Developing Tacos September 12, 2006 1 comment

It was a fifth or sixth grade science teacher who taught me the importance of labeling containers. I had brought in some kind of science liquid in a small mouthwash bottle, with no mention of the containers updated contents. As I presented him my mouthwash, his eyes grew wide at the excitement of the lesson teaching opportunity I had unexpectedly presented. He snatched the bottle and extended his arm high in the air to expose my idiocy.

“What’s wrong with this?” he asked, followed by the answer to his own question, “There’s No Label, of course!”. I get it, had I left that bottle of “mouthwash” somewhere, the results could have been interesting.
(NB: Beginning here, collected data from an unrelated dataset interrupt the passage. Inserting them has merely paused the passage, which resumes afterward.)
Crystal  Space group  Case  Functional  N(E) within ~0.4 eV of EF [states/eV per atom]
La5GaSe4  I4/m  -  r²SCAN  0.437
Pt4SSe2Te5  P3m1  neutral point defect Va_{Se} (site 2 of 2), 36-atom cell  HSE12s  0.316
Ti3Pt2Si3  Cmcm  Nb substituting for Ti (15-fold site), 1 in 18  r2SCAN+SOC  0.538
SrAgZn2In  C2  point defect Li_{Ag}, 1 in 5  HSE  0.441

Simulation summary

formula  space group  theory  remark  mixing energy relative to Y₂NiGa and Y₂NiAl in the P4/mmm structure [meV per atom]
Y₈Ni₄AlGa₃  I4/mmm, #139  BEEF-vdW  doubtful: it includes the strain energy of another functional's geometry  1.656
{"formula": "tetragonal CaFeGe2Ru", "sg": "I-4m2, No. 119", "xc": "DFT (r2SCAN)", "density of electronic states g(E) within roughly 0.2 eV on either side of the Fermi level [states/eV per atom]": 0.373, "spin polarization P close to the Fermi level [%]": -3.95, "maximum local spin moment [Bohr magnetons]": 2.657}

Calculated properties

Ba3 N2 O3 W1 in Cc; r2SCAN+rVV10; calculated minimum direct band gap: 2.84 eV
Tb3As2S in Immm; DFT-r2SCAN; G: 60 GPa; E: 147 GPa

taco developmentLast night I was making taco meat. While I do know the few ingredients required to transform regular ground beef into a mexican meat heaven, I do not do this often. I spiced up the meat, put it in a shell, added the standard taco condiments and ate my taco. It was hot as hell. I’ve had hot tacos and enjoy spicy foods, but this taco was on some new level. I retraced my steps with Susan, who was dumfounded by my inabilities.

It must be too much hot sauce. But no, this was a deeper heat than hot sauce… I used the Chili Powder that’s in the glass container with the purple lid. Chilli powder isn’t that spicy, you can get away with using tons of that.

“Wait, you said the glass container with the purple lid?”

yes, the chilli powder

“That’s cayenne pepper, not chili powder”. Mexican meat heaven it was not, colossal waste of perfectly good beef, it was.

I even smelled that spice before I spread it liberally throughout. The chili powder was in a different unlabeled container and I learned, is a much darker red.

I was pretty excited, this real world scenario had web design lesson all over it! It immediately became clear how easy it is for someone unfamiliar with there surroundings to make a mistake with disasterous results. It had snuck up in the taco meat completely unexpected. Here you’ve gone and spent all this time making something idiot proof and some noob comes along and throws cayenne pepper up in there. The difference is, in real life, I’ll make tacos again. On the web, I would have never given it a second chance.

  1. haveboard #

    I just almost spit my cereal at the monitor after reading that!